### Description of the task
According to claim 3 of the text on TCP offload performance below, where is the buffer sent if the number of successive packets with the same source and destination nodes is not less than the predetermined maximum threshold?
[Excerpt]
1. A method for enhancing TCP large send and large receive offload performance comprising:
receiving from a particular sender one or more incoming packets, each incoming packet having control information indicating a source node and a destination node for that packet;
determining the source node and the destination node of each incoming packet based on the control information of each packet;
determining a number of successive incoming packets that have the same source node and the same destination node;
determining whether the number of successive incoming packets having the same source node and the same destination node is greater than a predetermined minimum threshold; and
if the number of successive incoming packets having the same source node and destination node is greater than the predetermined minimum threshold, pausing transmission of packets from one or more senders other than the particular sender.
2. A method according to claim 1, further comprising storing each successive incoming packet having the same source node and the same destination node in a buffer.
3. A method according to claim 2, further comprising:
determining whether the number of successive incoming packets having the same source node and the same destination node is less than a predetermined maximum threshold; and
if the number of successive incoming packets having the same source node and destination node is not less than the predetermined maximum threshold, transmitting the buffer to an output port of a switch.
4. A method according to claim 2, further comprising:
if one of the incoming packets does not have the same source node and the same destination node as the previously-received packet, transmitting the buffer to an output port of a switch.
5. A method according to claim 1, further comprising routing each successive incoming packet having the same source node and the same destination node from an input port of a switch to an output port of the switch.
6. A method according to claim 5, further comprising:
determining whether the number of successive incoming packets having the same source node and the same destination node is less than a predetermined maximum threshold; and
if the number of successive incoming packets having the same source node and the same destination node is not less than the predetermined maximum threshold, ceasing routing of successive incoming packets having the same source node and the same destination node from the input port of the switch to the output port of the switch.
7. A system for enhancing TCP large send and large receive offload performance comprising:
a plurality of nodes communicatively coupled to each other, wherein at least one node is configured to segment a data stream into a plurality of packets, each packet having control information indicating a source node and a destination node for that packet;
a switch communicatively coupled to the plurality of nodes, the switch configured to:
receive one or more incoming packets from a particular sender;
based on the control information of each incoming packet, determine the source node and the destination node of each incoming packet;
determine the number of successive incoming packets that have the same source node and the same destination node;
determine whether the number of successive incoming packets having the same source node and the same destination node is greater than a predetermined minimum threshold; and
if the number of successive incoming packets having the same source node and the same destination node is greater than a predetermined minimum threshold, pause receipt of packets from one or more senders other than the particular sender of the successive incoming packets having the same source node and destination node.
[/Excerpt]
[Record extracts]
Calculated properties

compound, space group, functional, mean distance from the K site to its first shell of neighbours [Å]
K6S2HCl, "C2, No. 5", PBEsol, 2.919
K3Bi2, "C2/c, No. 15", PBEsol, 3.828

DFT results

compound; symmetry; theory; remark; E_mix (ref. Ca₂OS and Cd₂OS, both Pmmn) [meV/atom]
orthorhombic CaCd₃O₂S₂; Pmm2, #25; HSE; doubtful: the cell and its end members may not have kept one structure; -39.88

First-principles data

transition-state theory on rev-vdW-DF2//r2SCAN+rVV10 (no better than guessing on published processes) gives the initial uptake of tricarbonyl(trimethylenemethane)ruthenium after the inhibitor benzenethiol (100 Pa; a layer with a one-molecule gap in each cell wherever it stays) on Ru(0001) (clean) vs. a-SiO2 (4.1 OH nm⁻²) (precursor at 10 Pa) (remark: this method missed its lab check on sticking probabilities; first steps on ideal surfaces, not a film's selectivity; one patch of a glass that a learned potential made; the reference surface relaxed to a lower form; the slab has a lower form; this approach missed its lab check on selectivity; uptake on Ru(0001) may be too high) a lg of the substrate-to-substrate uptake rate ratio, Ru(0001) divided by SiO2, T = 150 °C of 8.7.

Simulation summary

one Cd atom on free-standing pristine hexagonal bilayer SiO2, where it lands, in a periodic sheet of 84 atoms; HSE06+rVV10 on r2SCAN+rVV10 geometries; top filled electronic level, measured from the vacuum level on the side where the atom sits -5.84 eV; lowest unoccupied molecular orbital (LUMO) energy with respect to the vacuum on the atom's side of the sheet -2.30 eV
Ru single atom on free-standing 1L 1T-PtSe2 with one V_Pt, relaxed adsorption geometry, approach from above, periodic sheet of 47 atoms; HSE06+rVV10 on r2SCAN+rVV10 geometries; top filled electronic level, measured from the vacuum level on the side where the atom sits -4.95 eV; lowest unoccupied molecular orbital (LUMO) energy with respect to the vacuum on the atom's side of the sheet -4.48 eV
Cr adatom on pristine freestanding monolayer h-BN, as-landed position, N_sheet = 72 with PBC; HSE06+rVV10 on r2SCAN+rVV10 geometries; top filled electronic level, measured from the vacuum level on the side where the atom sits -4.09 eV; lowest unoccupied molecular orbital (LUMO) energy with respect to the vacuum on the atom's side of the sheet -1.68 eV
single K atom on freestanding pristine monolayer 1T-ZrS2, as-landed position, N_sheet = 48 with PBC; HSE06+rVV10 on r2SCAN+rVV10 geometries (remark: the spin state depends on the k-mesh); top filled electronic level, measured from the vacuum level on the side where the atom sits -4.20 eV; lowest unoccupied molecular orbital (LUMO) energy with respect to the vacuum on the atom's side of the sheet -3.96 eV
[/Record extracts]
### Result for this task
To an output port of a switch.